Thursday, May 7, 2015

Elizabeth’s Midnight / Aaron Michael Ritchey


Reviewed by: ?wazithinkin

Genre: YA / Coming of Age / Adventure / Contemporary Fantasy

Approximate word count: 75-80,000 words

Availability
Kindle US: YES UK: YES Nook: YES Smashwords: NO  Paper: YES
Click on a YES above to go to appropriate page in Amazon, Barnes & Noble, or Smashwords store

Author:

Aaron Michael Ritchey was born with Colorado thunderstorms in his soul. He's sought shelter as a world traveler, an endurance athlete, a story addict, and even gave serious thought to becoming a Roman Catholic priest. After too brief a time in Paris, he moved back to the American West and lives semi-comfortably with three forces of nature: a little, blonde hurricane, an artistic tornado, and a beautiful, beautiful blizzard.”

Mr. Ritchey’s Long Live the Suicide King was a nominee in BigAl’s Books and Pals 2015 Readers’ Choice Awards under the YA category. For more, visit his website.

Description:
Sixteen-year-old Beth Meyers creeps through her days, terrified of her domineering mother and viciously pretty sisters. Beth’s only comfort is reading to her catatonic grandmother. Then the impossible happens. Grandma May awakens, desperate to get to France by midnight on Halloween, only five days away. Someone named Phillip will be there waiting, someone she knew when she fought the Nazis during World War II. But is Grandma May telling the truth? For the first time in her life, Beth will defy her mother and sneak her grandmother out of the nursing home and across the Atlantic. There she will find answers, romance, and a world she never dreamed could possibly exist.”

Appraisal:

Beth is a junior in high school, a bit over-weight, insecure, and a terribly introverted sixteen-year-old. Mostly because of her verbally abusive mother and younger sisters. Her twin sisters, Megan and Melinda, are pretty, thin, and popular. All of which, Beth is not. Beth has only one memory of her grandmother before the nursing home. She was six years-old and they were making cookies, Grandma May smiled with kind blue eyes and called her Elizabeth. Not Beth, not Bethie, but Elizabeth. Beth longed to be headstrong and confident like Elizabeth Bennet in Pride and Prejudice, one of her favorite stories.
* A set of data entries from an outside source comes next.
Ta 7.815 2.714 10.536
Ta 1.236 6.502 10.54
Ta -1.587 7.046 10.549
Ta 3.113 1.078 10.553
Ta 0.297 1.63 10.57
Ta 4.996 3.251 10.568
Ta 2.177 3.79 10.571
Ta -0.647 4.336 10.576
Ta -3.468 4.873 10.576
Ta 6.873 5.427 10.578
Ta 4.056 5.958 10.577
Ta 3.114 8.673 10.558
N 1.54 0.534 12.001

While Beth was reading to Grandma May, she suddenly awakens and wants to make plans to fly to Paris to rendezvous with Phillip at midnight on Halloween, Beth thinks her grandma is delusional. However, May seems so full of life and promise that Beth follows along at first just to keep her safe. So… the adventure begins. This is a wild adventurous roller-coaster ride that tests friendships, loyalty, obligations, responsibilities, reality, love, and truth.

The plot is character driven and told through Beth’s eyes. She is dismayed a lot of the time. (Ha! I get it!) But May keeps challenging Beth to stretch outside of her comfort zone, to find the confidence she needs to succeed within herself. May does this by showing her examples. May can be quite a swindler, she knows how to read people and connect with them. Is this a form of magic? At each stage of Grandma May’s quest the goal is to be reunited with Phillip, her one true love. May has held onto a poem written by Phillip for sixty-four years. In this poem is a riddle they must decipher to find the next poem and a small treasure. It’s like a scavenger hunt through May’s past and they are being followed by tattooed men.

When the tattooed men show up in France in force, Beth and May are chased. It becomes clear that these men seek to end May’s quest by any means necessary and things suddenly get real for Beth. At the train station a young handicapped Frenchman, Quince, helps Beth and May escape the tattooed men yet again. He offers them a safe place to stay and decides to join their quest. But there is a dramatic turn when Grandma May meets with tragedy and is weakening. All she wants now is one last kiss from Phillip before she dies.

Beth ends up risking more than she should to try to make that happen for May by taking over her quest. As she meets the final stage head-on Beth learns she can walk through her fear afraid. There are some emotional twists and dramatic revelations towards the end of this story that caught me unaware. Aaron Michael Ritchey has been able to take this coming of age tale to a whole new level. The adventure is engrossing, the tension continues to build through the entire story with suspense and emotion. The characters are unique, charming, and the relationships have a realistic feel to them. I have to say, well done! This is a journey extraordinaire.

Format/Typo Issues:

I was given an advance readers copy to review. However, I found no significant issues.